There is a lack of basic communications facilities: newsprint, publishing technology, modern broadcasting and television systems, books, magazines, are painfully scarce. One woman recently returned to Suriname from years of exile in Holland to reestablish her once-popular radio station. She was frustrated in efforts to obtain the licenses and financing needed to start her business again. An independent newspaper in Guyana does not have the foreign exchange to buy newsprint, even though the paper has sufficient Guyanese dollars to pay for this basic material. News about Guyana and Suriname is deficient in the local media; information comes by satellite TV, news wire services, short wave radio, and foreign news publications.

Because political and economic issues are so pressing, culture is often given lowest priority. Public discussions virtually exclude the topic. Silence and neglect become self-fulfilling prophecies, symbolized by the beautiful public buildings in Georgetown - landmarks of Victorian-style architecture - allowed to crumble into disrepair. My lecture on American literature and culture in Georgetown had to be moved from the university to the USIS lecture room because the university was on strike and because frequent power outages leave most of the capital without lights at night. The USIS building has its own generator.

My small, but well-informed audience included articulate young faculty from the university, which has now been closed for a full semester. One of them used the phrase, ``the difficult art of staying home,'' in reference to the St. Lucian writer Derek Walcot, who renounced exile. We spoke of the many writers who have left the Caribbean region to make their homes in Europe or the United States: notably the late C.L.R. Jones, V.S. Naipaul, and Wilson Harris. Surinamese names on this list include Astrid Roeer, Leo Ferrier, Bea Vianen, and Edgar Cairo. Two of these writers, Jones and Naipaul, rank among the best in the English language.

In Suriname, those who are rebuilding the country after eight years of military dictatorship lament they are picking up ``not even the leftovers'' from what they describe as a former tropical paradise. In the beautiful capital city of Paramaribo, with its colonial Dutch architecture, we saw men carrying pet songbirds in cages. These birds are trained rigorously by master songbirds. The cages are placed strategically apart so the apprentice bird can hear but not see the master.

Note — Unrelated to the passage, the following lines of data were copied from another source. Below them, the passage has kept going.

Calculated properties

1. Ag$_{4}$Ba$_{4}$Li$_{2}$K$_{2}$Po$_{3}$Te$_{9}$ (#25): r2SCAN ρ$_{calc}$ 6.14 g/cc, energy relative to competing phases -1 meV atom⁻¹, E$_{coh}$ per atom 3.22 eV/atom, DOS at the Fermi level 0.11 per eV per atom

Calculated properties

r²SCAN run on ZrCoGa2Al3(112) slab (space group Cmmm), ISPIN = 1 finished: surface energy γ = 1.5 J/m²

Calculated properties

PBEsol+DMFT predicts that CoNi2Se4 (space group C2/m) (+0.5% isotropic strain within the (010) plane) has a maximum dynamically screened moment of a d shell in the paramagnetic state of 0.241 μB, a largest equal-time local magnetic moment of any d shell of 1.432 μB and a mass enhancement m*/m of 1.364. HSE12s gives Hf2ZrSeTe5 (space group P3m1) a calculated E_gap of 0.00 eV. r2SCAN gives Ti2Ru6C (space group Fm-3m) a calculated E_gap of 0.00 eV. HSE06 predicts that Cd3PbTe4 (space group Pm-3m) (constrained to the Hg3PbTe4 lattice) has a calculated E_gap of 0.00 eV. HSE06 gives W3Se4 (space group P6_3/m) an E_form of -0.12 eV/atom. PBEsol predicts that Cd3S2Se (space group P-4m2) has an average volume per atom of 25.9 A^3/atom. AM05 gives MgCd2HgTe4 (space group P3m1) (P3m1-type order, 10% pairs of dissimilar atoms) (remark: doubtful: it includes the strain energy of another functional's geometry) an E_form of -0.44 eV/atom. PET-OMat-S (machine-learned potential) predicts that TiMo4In (space group F-43m) (constrained to the TiFe4In lattice) has a speed of sound (longitudinal, polycrystalline) of 7.485 km s⁻¹, a v_t (polycrystal) of 3.287 km s⁻¹ and a θ_D from elastic constants of 464.4 K. PET-OMAD-S (machine-learned potential) gives SiGe3 (space group P3m1) an average volume per atom of 22.0 A^3/atom. HSE06+D3(BJ) gives HfWS3Se (space group R3m) a calculated E_gap of 0.00 eV. HSE06 predicts that Cu3S2Se (space group R3m) has an average volume per atom of 18.3 A^3/atom. revTPSS gives YNi2B2C (space group I4/mmm) (+4.5% shear deformation between [001] and [100]) a density of states N(E) averaged over approximately E_F ± 0.2 eV of 0.499 states/eV per atom.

{"formula": "Be₆CdHgSe₈", "sg": "F4̄3m", "xc": "MACE-MPA-0 (machine-learned potential)", "remark": "without LO-TO splitting", "top zone-centre optical mode [1/cm]": 487}
{"formula": "CoAu₃", "sg": "I4/mmm", "xc": "HSE", "remark": "not the ground state", "net magnetic moment μ [μ_B/atom]": 0.61}
{"formula": "BaLi₄Sb₂", "sg": "R3̄m", "case": "shear strain of +4.5% between the [0001] and [112̄0] directions", "xc": "PBEsol+D3(BJ)", "calculated band gap Eg [eV]": 0.25}
{"formula": "Pt3O4", "sg": "Pm-3n", "xc": "r²SCAN", "calculated band gap Eg [eV]": 0.00}
{"formula": "HgScAlSe2Te2", "sg": "C2", "xc": "HSE", "calculated min. direct gap [eV]": 1.964}
{"formula": "CuInGeS4", "sg": "I-4", "xc": "r²SCAN", "c33 [GPa]": 64.70, "c44 [GPa]": 34.80, "νH": 0.281, "polycrystalline longitudinal elastic wave velocity vl [km s⁻¹]": 4.282, "S-wave velocity of the polycrystalline material [km s⁻¹]": 2.364, "Debye temperature from elastic constants [K]": 278.4}
{"formula": "WPt₅", "sg": "P6̄2m", "xc": "GGA-PBEsol", "density of states within about 0.2 eV of the Fermi energy [states/eV per atom]": 1.060}
{"formula": "In₄NP₂As", "sg": "I4̄2m", "xc": "HISS", "calculated band gap Eg [eV]": 0.65}
{"formula": "NaLiRaSnTe₄", "sg": "I4̄", "xc": "PET-MAD-S 1.6 (machine-learned potential)", "remark": "without LO-TO splitting", "top zone-centre optical mode [1/cm]": 290}
{"formula": "V₃Se₄Te₂", "sg": "P6̄m2", "xc": "HSEsol", "calculated band gap Eg [eV]": 0.00}
{"formula": "TaWMo₄CuIr", "sg": "Pmm2", "xc": "HSE", "average volume per atom [A^3/atom]": 15.2}
{"formula": "LaCoNiGa₅", "sg": "C2/c", "xc": "SevenNet-0 (machine-learned potential)", "S-wave velocity of the polycrystalline material [km s⁻¹]": 1.714, "Debye temperature from elastic constants [K]": 223.8}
| formula | case | theory | remark | ground-state QTAIM charge of Mo [e] | q_Bader(Mo) with the core hole (hole charge included) [e] |
|---|---|---|---|---|---|
| adsorbate-free Mo (110) facet | surface Mo atom (bonded to 10 Mo, and to O of the adsorbate; 0.1 Å above the adsorbate-free surface's top heavy atom) beside intact adsorbed MeOH, coverage 0.89 per nm² | r2SCAN on r2SCAN+rVV10 geometries | at best metastable, as a reacted form is lower | 0.19 | -0.24 |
1. L12 TaRh₃: LDA ΔHf -0.6 eV per atom
2. TiNb₈C₈ [No. 162]: PBEsol ΔHf -0.7 eV per atom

AlAsSeZn [No. 25] | r2SCAN | volume 22.8 Å³/atom
Tl3TaS4 [I-43m] | r2SCAN | volume 29.1 Å³/atom; vs observed: volume 28.20 Å³/atom (diffraction)
As3SeZr2 [No. 99] | PBEsol | volume 18.9 Å³/atom
BaTiN2 (barium titanium nitride) [No. 129] | r2SCAN | volume 16.0 Å³/atom
intermetallic Ir3Pt [No. 166] | vdW-DF3-opt2 | volume 14.6 Å³/atom
MgVO3 [Cmcm] | r2SCAN | volume 13.8 Å³/atom; vs observed: MgVO3 (Cmmm): volume 13.88 Å³/atom (diffraction)
OSTh [No. 129] | r2SCAN | volume 17.9 Å³/atom; vs observed: volume 17.62 Å³/atom (100 K, diffraction)
LaCuO3 [R-3c] | r2SCAN+U | volume 11.5 Å³/atom; vs observed: volume 11.54 Å³/atom (diffraction)
ScRhGe [Pnma] | r2SCAN | volume 16.6 Å³/atom
GaTiTaO6 (gallium titanium tantalum oxide) [No. 102] | r2SCANh | volume 10.6 Å³/atom
Ba2O5Se [No. 62] | HSE06+D3 | volume 15.0 Å³/atom
FeO4Sb [No. 65] | r2SCAN+U | volume 11.1 Å³/atom
AlSiS [R-3m] | r2SCAN+D4 | volume 21.4 Å³/atom
Sc5MgAl4 [P4/mmm] | r2SCAN | volume 19.9 Å³/atom
Zr3PbN (zirconium lead nitride) [No. 63] | r2SCAN | volume 18.9 Å³/atom
ordered SrGa1.5Al0.5 [No. 187] | r2SCAN | volume 26.2 Å³/atom
PdSbTe [No. 198] | r2SCAN+rVV10 | volume 23.8 Å³/atom; vs observed: volume 23.27 Å³/atom (diffraction)
YHf2B6 (yttrium hafnium boride) [No. 191] | r2SCAN | volume 10.6 Å³/atom
intermetallic Hf3Ir [No. 121], no spin | r2SCAN+rVV10 | volume 19.9 Å³/atom
Ba5ScO6 [C2/m] | r2SCAN | volume 18.8 Å³/atom
Cu4O(PO4)2 [Pnma] | r2SCAN+U | volume 11.4 Å³/atom; vs observed: Cu4O(PO4)2 (P-1): volume 11.21 Å³/atom (diffraction)
Sr2MnTaO6 (strontium manganese tantalum oxide) [No. 12] | r2SCAN+U | volume 12.5 Å³/atom
ZnFeF4 [P2/c] | r2SCAN+U | volume 11.8 Å³/atom
SSeW [No. 164] | r2SCAN+rVV10 | volume 19.6 Å³/atom
α-Hf | r2SCAN | volume 22.3 Å³/atom; vs observed: volume 22.35 Å³/atom (diffraction)
TlNb6Se8 (thallium niobium selenide) [No. 147] | r2SCAN | volume 20.8 Å³/atom
Ba2CuScO4 (barium copper scandium oxide) [No. 123] | r2SCAN+U | volume 17.0 Å³/atom
Ho2Al2Ge3 (holmium aluminum germanide) [No. 12] | r2SCAN | volume 20.9 Å³/atom
AsIn3Se2 [No. 139] | r2SCAN+rVV10 | volume 23.8 Å³/atom
Er6MnTe2 (erbium manganese telluride) [No. 189] | r2SCAN | volume 26.4 Å³/atom
intermetallic NiBe4Al [No. 216] | r2SCAN | volume 9.0 Å³/atom
intermetallic CoBe2 [No. 63] | r2SCAN | volume 8.3 Å³/atom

First-principles data

## MnV2O6 in P21/c
r2SCAN+U results
magnetic moment: 0.56 μ_B/atom

## H3Cl3O2 in Cm, #8
rev-vdW-DF2 results
calculated density: 1.47 g/cm3
signed distance to the hull of all other phases (positive above): 102 meV atom⁻¹

## La7Rh3 in P63mc, #186
r2SCAN meta-GGA results
average volume per atom: 29.4 Å³/atom

## SrMgCu in Pnma, #62
r2SCAN meta-GGA results
central 80% width of the occupied Cu d PDOS: 0.36 eV

## NaB3O5 in Cc, #9
GGA-PBE results
average volume per atom: 13.3 Å³/atom
observed: NaB3O5 (P21/c): volume 11.12 Å³/atom (diffraction)

## CsCrCl3 in I4/mmm
r2SCAN meta-GGA results
magnetic moment: 0.00 μ_B/atom

## BeMn2S4 in Fd-3m, #227
r2SCAN meta-GGA results
ΔE_f: -0.93 eV per atom

## BaTiO3 in Cmc21, #36, compare: structure
DFT-LDA results
DFT-LDA atomic volume: 12.96 Å³/atom
formation energy in the local density approximation: -3.457 eV per atom
observed: BaTiO3 (P4mm): formation enthalpy -397.6 kcal/mol (298 K); BaTiO3 (R3m): volume 12.84 Å³/atom (diffraction)

## HfNF in P4/nmm, #129
r2SCAN meta-GGA results
average volume per atom: 10.1 Å³/atom

## C5H11N in P21/c, #14
r2SCAN+rVV10 results
calculated density: 1.12 g/cm3
signed distance to the hull of all other phases (positive above): 78 meV atom⁻¹
E_coh: 4.22 eV per atom

## YZrSn in Pnma, #62
r2SCAN meta-GGA results
bulk modulus B_0: 79 GPa

## ordered Sr1.5Ca1.5P2 in P3m1, #156, gap: HSE06, wavelength: 589, thickness: 500
r2SCAN with independent particles and HSE06's gap results
high-frequency dielectric constant ε_∞ in the independent-particle approximation: 6.07

## Tl2Fe3O3(AsO4)2 in C2
r2SCAN meta-GGA results
remark: the magnetic order is undecided
largest atomic magnetic moment: 3.68 μ_B
magnetic polarization J: 0.00 T
energy gain of the FM state over the most stable alternative spin configuration: -244.3 meV per magnetic atom

## cubic Hf3N4
r2SCAN+rVV10 results
magnetic moment: 0.00 μ_B/atom

## MnScO3 in P21/c, #14
GGA-PBE results
magnetic moment: 0.00 μ_B/atom

## Cs2As4O7 in C2, #5
r2SCAN meta-GGA results
calculated density: 4.06 g/cm3
signed distance to the hull of all other phases (positive above): 41 meV atom⁻¹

First-principles data

LaY3O6 [Pm] / GGA-PBE / calculated direct gap Eg,dir 4.000 eV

{"compound": "freestanding (001)-oriented HfO2 thin film 6 cation layers thick, cut from the ferroelectric orthorhombic Pca2_1 phase", "system": "polar axis c, 1×2 cell, with 2 × (OH⁻ added on the positive face and H⁺ added on the negative face), doped with 1 Ba for Hf and 1 O vacancy per 52 Å² cell, dopants in the outermost cation layer at the polarization's positive face", "method": "PBEsol on r²SCAN+rVV10 geometries", "remark": "not checked against measurements; sensitive to the arrangement of H", "doping-induced change in the vacuum level difference (positive polar surface minus negative polar surface) [eV]": 0.19}
{"compound": "freestanding (001)-oriented ZrO2 thin film 6 cation layers thick, cut from the ferroelectric orthorhombic Pca2_1 phase", "system": "polar axis c, 1×2 cell, with 2 × (OH⁻ added on the positive face and H⁺ added on the negative face), doped with 1 Al for Zr and 1 interstitial H per 53 Å² cell, dopants in the middle layers", "method": "LDA on r²SCAN+rVV10 geometries", "remark": "not checked against measurements; sensitive to the arrangement of H; its sign can depend on which middle layer the dopants took", "doping-induced change in the vacuum level difference (positive polar surface minus negative polar surface) [eV]": 0.14}
{"compound": "freestanding (001)-oriented ZrO2 thin film 6 cation layers thick, cut from the ferroelectric orthorhombic Pca2_1 phase", "system": "polar axis c, 1×2 cell, with 2 × (OH⁻ added on the positive face and H⁺ added on the negative face), doped with 1 Sr for Zr and 1 O vacancy per 53 Å² cell, dopants in the outermost cation layer at the polarization's positive face", "method": "r²SCAN+rVV10", "remark": "not checked against measurements; sensitive to the arrangement of H", "doping-induced change in the vacuum level difference (positive polar surface minus negative polar surface) [eV]": 0.57}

First-principles data

Compound	Symmetry	Functional	D(E<sub>F</sub>) with spin-orbit interaction [per eV per atom]
Au<sub>6</sub>AlGe<sub>2</sub>	C2/m	DFT-r2SCAN	0.33
KMn2Cr3Te8	C2/m	r2SCAN+rVV10	0.36
Pt<sub>9</sub>ZnGa<sub>2</sub>	P4/mmm	DFT-r2SCAN	0.76
Sc<sub>2</sub>BiSe	R3m	DFT-r2SCAN	0.63
Na<sub>3</sub>CeSn<sub>2</sub>Se<sub>6</sub>	C2/m	r2SCAN+rVV10	0.48
YScTe<sub>2</sub>	P-3m1	r2SCAN+rVV10	0.64
Y<sub>4</sub>Au<sub>2</sub>In<sub>5</sub>	P2/m	DFT-r2SCAN	0.55
Sr<sub>3</sub>Sn<sub>2</sub>Ge<sub>2</sub>	Immm	DFT-r2SCAN	0.43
First-principles data

With linear response in PBEsol, we obtain for Rh3Sc [Pm-3m] an electron-phonon coupling parameter λel-ph of 0.42.

With linear response in PBEsol, we obtain for Ga2Li3 [R-3m] an electron-phonon coupling parameter λel-ph of 0.34.

Calculations on Ag2Ba3 [I4/mmm] with linear response in PBEsol yield an electron-phonon coupling parameter λel-ph of 0.52.

With linear response in PBEsol, we obtain for PdTl2 [I4/mcm] an electron-phonon coupling parameter λel-ph of 0.55.

With linear response in PBEsol, we obtain for Ba2CdLi [Fm-3m] an electron-phonon coupling parameter λel-ph of 0.52.

Experimentally, NbC (Fm-3m) has an electron–phonon coupling constant of 0.6 (rock salt, powder, by McMillan's formula, specific heat and Tc with McMillan formula). Calculations on rock-salt niobium carbide [Fm-3m] with linear response in PBEsol yield an electron-phonon coupling parameter λel-ph of 0.79.

Calculations on CIrY [P213] with linear response in PBEsol yield an electron-phonon coupling parameter λel-ph of 0.50.

With linear response in PBEsol, we obtain for AcH2 (actinium dihydride) [Fm-3m] an electron-phonon coupling parameter λel-ph of 0.21.

With linear response in PBEsol, we obtain for OsRhTi2 [Fm-3m] an electron-phonon coupling parameter λel-ph of 0.65.

Calculations on AsBaCu [P63/mmc] with linear response in PBEsol yield an electron-phonon coupling parameter λel-ph of 0.12.

Calculations on BeSc2Tc [Fm-3m] with linear response in PBEsol yield an electron-phonon coupling parameter λel-ph of 0.58.

With linear response in PBEsol, we obtain for In3Ti [I4/mmm] an electron-phonon coupling parameter λel-ph of 0.19.

With linear response in PBEsol, we obtain for I2O2Re [I4/mmm] an electron-phonon coupling parameter λel-ph of 0.82.

With linear response in PBEsol, we obtain for NTi2Zn MAX phase an electron-phonon coupling parameter λel-ph of 0.41.

Calculations on BaCd2 [Imma] with linear response in PBEsol yield an electron-phonon coupling parameter λel-ph of 0.40.

With linear response in PBEsol, we obtain for La4Th [R-3m] an electron-phonon coupling parameter λel-ph of 1.86.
DFT results

tetragonal ScPt9Ga2 [P4/mmm, #123]
functional: r²SCAN
absorption cross section per unit volume of a small sphere in water from 400 to 700 nm: 8.9 μm²/μm³
absorption cross section per unit volume of a small sphere in water from 700 to 1350 nm: 4.3 μm²/μm³

orthorhombic La3Ir3Ga [Cmcm, #63]
functional: r²SCAN
density of states at the Fermi level: 0.45 per eV per atom

monoclinic Zr2Ni6Si [C2/m, #12]
functional: r²SCAN
absorption cross section per unit volume of a small sphere in water from 400 to 700 nm: 15 μm²/μm³
absorption cross section per unit volume of a small sphere in water from 700 to 1350 nm: 4.4 μm²/μm³

SrCaIr2 [Amm2]
functional: r²SCAN
Sr-site V_zz: 3.52 ×10²¹ V/m²
EFG asymmetry parameter η at the Sr site: 0.19
absolute value of the nuclear quadrupole coupling constant of strontium: 25.9 MHz
highest NQR transition frequency for Sr: 4.31 MHz
Ca-site V_zz: 2.18 ×10²¹ V/m²
EFG asymmetry parameter η at the Ca site: 0.41

tetragonal Rh5Zn [P4/mmm, #123]
functional: r²SCAN
avg. Bader charge (Rh): -0.08 e
avg. Bader charge (Zn): 0.40 e

monoclinic Ba3Ca2Si2N6 [C2/c, #15]
functional: r²SCAN
shear modulus of elasticity: 35.6 GPa
Young's modulus of elasticity: 93.4 GPa
ν: 0.31
calculated density: 4.69 g/cm3
bulk modulus of elasticity: 82.6 GPa
A^U: 0.59

triclinic FrCl4 [P1, #1]
functional: r²SCAN+rVV10
distance between nearest chlorine atoms: 2.07 Å
closest Fr–Cl contact distance: 3.47 Å

tetragonal Mg3Pd4Si [I4/mmm, #139]
functional: r²SCAN
width of the energy range where the principal components of Re ε differ in sign: 0.00 eV
mean imaginary dielectric constant ε₂ due to interband transitions at wavelengths of 800 to 2500 nm: 20

orthorhombic CeRhSe3 [Pnma, #62]
functional: r²SCAN
magnetic moment: 0.00 Bohr magnetons per atom

hexagonal Ti4SnC2As [P-6m2, #187]
functional: r²SCAN
absorption cross section per unit volume of a small sphere in water from 400 to 700 nm: 13 μm²/μm³
absorption cross section per unit volume of a small sphere in water from 700 to 1350 nm: 5.0 μm²/μm³

Fr4USe4 [I-42m]
functional: r²SCAN+rVV10
U-projected spin moment magnitude from a calculation with spin-orbit coupling: 1.73 μB
total spin moment (SOC included): 1.92 μB per formula unit

In7IrTaO8 [F-43m]
functional: r²SCAN
B_0: 113 GPa

TlGaOS [Pca21]
functional: r²SCAN+rVV10
Bader volume averaged over Tl sites: 29.2 Å3
Bader volume averaged over Ga sites: 10.1 Å3
Bader volume averaged over O sites: 15.3 Å3
Bader volume averaged over S sites: 28.4 Å3

LaCrFe11 [Imm2]
functional: r²SCAN
spontaneous magnetization: 1.61 T
P(E_F): -47 %

monoclinic C9H8ClCoN3O3 [Cc, #9]
functional: r²SCAN+rVV10
m*_h (6° off [101]): 5.0 m_e
effective mass of holes in the b direction: 5.1 m_e
m*_h (21° off [10−1]): 44 m_e

Ag2Zn(SCN)4 [C2/c]
functional: HSE
theoretical VBM–CBM gap: 4.26 eV

Ti3NbAl2 [P-3m1]
functional: r²SCAN
B_0: 130 GPa

ScBr4 [C2/m]
functional: r²SCAN+rVV10
distance to the convex hull: 54 meV/atom
cohesive energy: 3.54 eV atom⁻¹
calculated density: 3.39 g/cm3

orthorhombic Sr2Rh5Cu5 [Pmmm, #47]
functional: r²SCAN
Bader volume averaged over Sr sites: 16.9 Å3
Bader volume averaged over Rh sites: 19.1 Å3
Bader volume averaged over Cu sites: 13.5 Å3

tetragonal Fe13Ir3 [P4/mmm, #123]
functional: r²SCAN
magnetic moment: 2.42 Bohr magnetons per atom

cubic Mn2FeRu [F-43m, #216]
functional: r²SCAN
ε_2^inter(3 eV): 18
ε_2^inter(5 eV): 8.1

orthorhombic Au2In2Sn [Cmcm, #63]
functional: r²SCAN
450 nm reflectance: 75 %
550 nm reflectance: 73 %
633 nm reflectance: 71 %
650 nm reflectance: 70 %

tetragonal Ta2NbIn [P4/mmm, #123]
functional: r²SCAN
theoretical E_g^SOC: 0.00 eV

orthorhombic Sr4PdAg3 [Pmm2, #25]
functional: r²SCAN
remark: metallic, and in good metals electrons carry most of the heat
Pugh ratio (K/G): 2.03
longitudinal wave velocity: 3.20 km s⁻¹
shear sound velocity: 1.75 km s⁻¹
mean sound speed: 1.95 km s⁻¹
Debye characteristic temperature: 185 K
theoretical minimum κ_L: 0.38 W/mK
First-principles data

Within GGA-PBEsol, TaSe₄ (space group P4/mcc, tetragonal) is found to have a bulk modulus of 55 GPa. Sc₂Se₂S(0001) (space group R3̄m, rhombohedral) was studied in r2SCAN+rVV10, where its ionization potential equals 6.8 eV.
First-principles data

Crystal, Symmetry, System, Theory, Energy relative to the unstrained cell [meV/atom], "Mean in-plane stress, positive in tension [GPa]"
Ga4Na9, "Cmcm, #63", +3% (001) biaxial strain, MACE-MPA-0 (machine-learned potential), 5.540, 1.020
Al3AsIn5P7, "Cm, #8", -3% (001) biaxial strain, PET-OMAD-S (machine-learned potential), 12.57, -2.942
DFT results

At the PBE level, Cs2AgScCl6 (space group Fm-3m) shows a cell volume per atom of 30 Å³/atom.
According to LDA, SbVSe4 (space group P-6m2) (↑↓↑↓ spin stacking of (0001) planes) has a cell volume per atom of 22 Å³/atom.
According to PET-OMat-S (machine-learned potential), beta-silicon nitride (-1% equibiaxial strain in (0001)) has a cell volume per atom of 10 Å³/atom. Experimentally, unstrained Si3N4 (P63/m) has a volume of 10.39 Å³/atom (200 K, diffraction).
According to r²SCAN, alpha-sodium hydroxide (+4.5% equibiaxial strain in (001)) has a cell volume per atom of 11 Å³/atom. In the lab, unstrained NaOH (P21/m) shows a volume of 10.98 Å³/atom (diffraction).
At the PET-MAD-S 1.6 (machine-learned potential) level, Ti3W3Sb2 (space group R32) shows a cell volume per atom of 17 Å³/atom.
According to rVV10, B2NP (space group P-6m2) has a cell volume per atom of 13 Å³/atom.
At the MACE-MPA-0 (machine-learned potential) level, ordered GaP0.25As0.75 (space group Pc) shows a cell volume per atom of 23 Å³/atom.
According to Tersoff (force field), Si3C (space group R3m) (uniaxial strain ∥ [0001]: -2%) has a cell volume per atom of 14 Å³/atom.
According to PBE, LiLaSn2O6 (space group P4/mmm) has a cell volume per atom of 14 Å³/atom.
At the Tersoff (force field) level, GeSi5 (space group Imm2) (uniaxial strain ∥ [001]: +1%) shows a cell volume per atom of 21 Å³/atom.
According to LDA, ordered W0.5Mo0.5STe (space group P-6m2) (uniaxial strain ∥ [1-100]: -3%) has a cell volume per atom of 20 Å³/atom.
According to PBEsol, CaPd2Si2 (space group I4/mmm) has a cell volume per atom of 17 Å³/atom.
According to PBEsol, ZnHg2STe2 (space group P3m1) has a cell volume per atom of 29 Å³/atom.
At the PET-OMat-S (machine-learned potential) level, HfSnO4 (space group P2_1/m) (+1% equibiaxial strain in (010)) shows a cell volume per atom of 12 Å³/atom.
According to PBEsol, ordered Sc0.6Al0.4N (space group Immm) has a cell volume per atom of 10 Å³/atom.
At the LDA level, CoAg2Cu (space group R3m) (-3% uniaxial strain along [0001]) shows a cell volume per atom of 13 Å³/atom.
At the SevenNet-l3i5 (machine-learned potential) level, NaTaO3 (sodium tantalum oxide) (space group Amm2) shows a cell volume per atom of 13 Å³/atom. Measurements on NaTaO3 (Pnma) find a volume of 12.54 Å³/atom (diffraction).
At the PBE level, Cu5Pt3 (space group P-6m2) shows a cell volume per atom of 14 Å³/atom.
At the CHGNet 0.3.0 (machine-learned potential) level, L21 FeCo2Ge (at a pressure of 10 GPa) shows a cell volume per atom of 11 Å³/atom.
According to PBEsol, cubic perovskite AlBiO3 has a cell volume per atom of 11 Å³/atom.
At the PBEsol level, 4H-silicon carbide (space group P6_3mc) (uniaxial strain ∥ [0001]: -3%) shows a cell volume per atom of 10 Å³/atom. In the lab, unstrained SiC (R3m) shows a volume of 10.33 Å³/atom (diffraction).
According to vdW-DF-cx, Ag5CdSn2 (space group Pmm2) has a cell volume per atom of 19 Å³/atom.
At the PET-OMat-S (machine-learned potential) level, MnNiAsBr (space group P3m1) shows a cell volume per atom of 20 Å³/atom.
According to r²SCAN, NaBiTi2O6 (NBT) (space group C2/m) (+1% equibiaxial strain in (100)) has a cell volume per atom of 15 Å³/atom.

The new virtuosos are then entered into national competitions. One thinks of the new writers of the new Guyanas and wonders what their song will become, with their mentors far away and critical of their homelands.

In Georgetown, we attended a performance of Eugene O'Neill's ``Long Day's Journey Into Night,'' directed by Ron Robinson and starring Claremont Taitt and Margaret Kellman. The show went on after some delay due to the blackout of the entire neighborhood in which the theater was located. The theater company, well known in the Caribbean, gave a stunning interpretation of the classic American tragedy. While I first wondered why this play had been selected for production, it became clear to me that the skilled company used this story of the decline of a family to make a statement on the region: It didn't have to be this way.

The fact that the performance was possible, however, gave the most important message. Cultural life goes on in these countries against all odds. Dialogue with cultural leaders is maintained, even at long distances. Writers who have left feel the obligation to return to visit. Culture, in all its ethnic variations, is celebrated in words, images, and music, as long as the lights aren't out.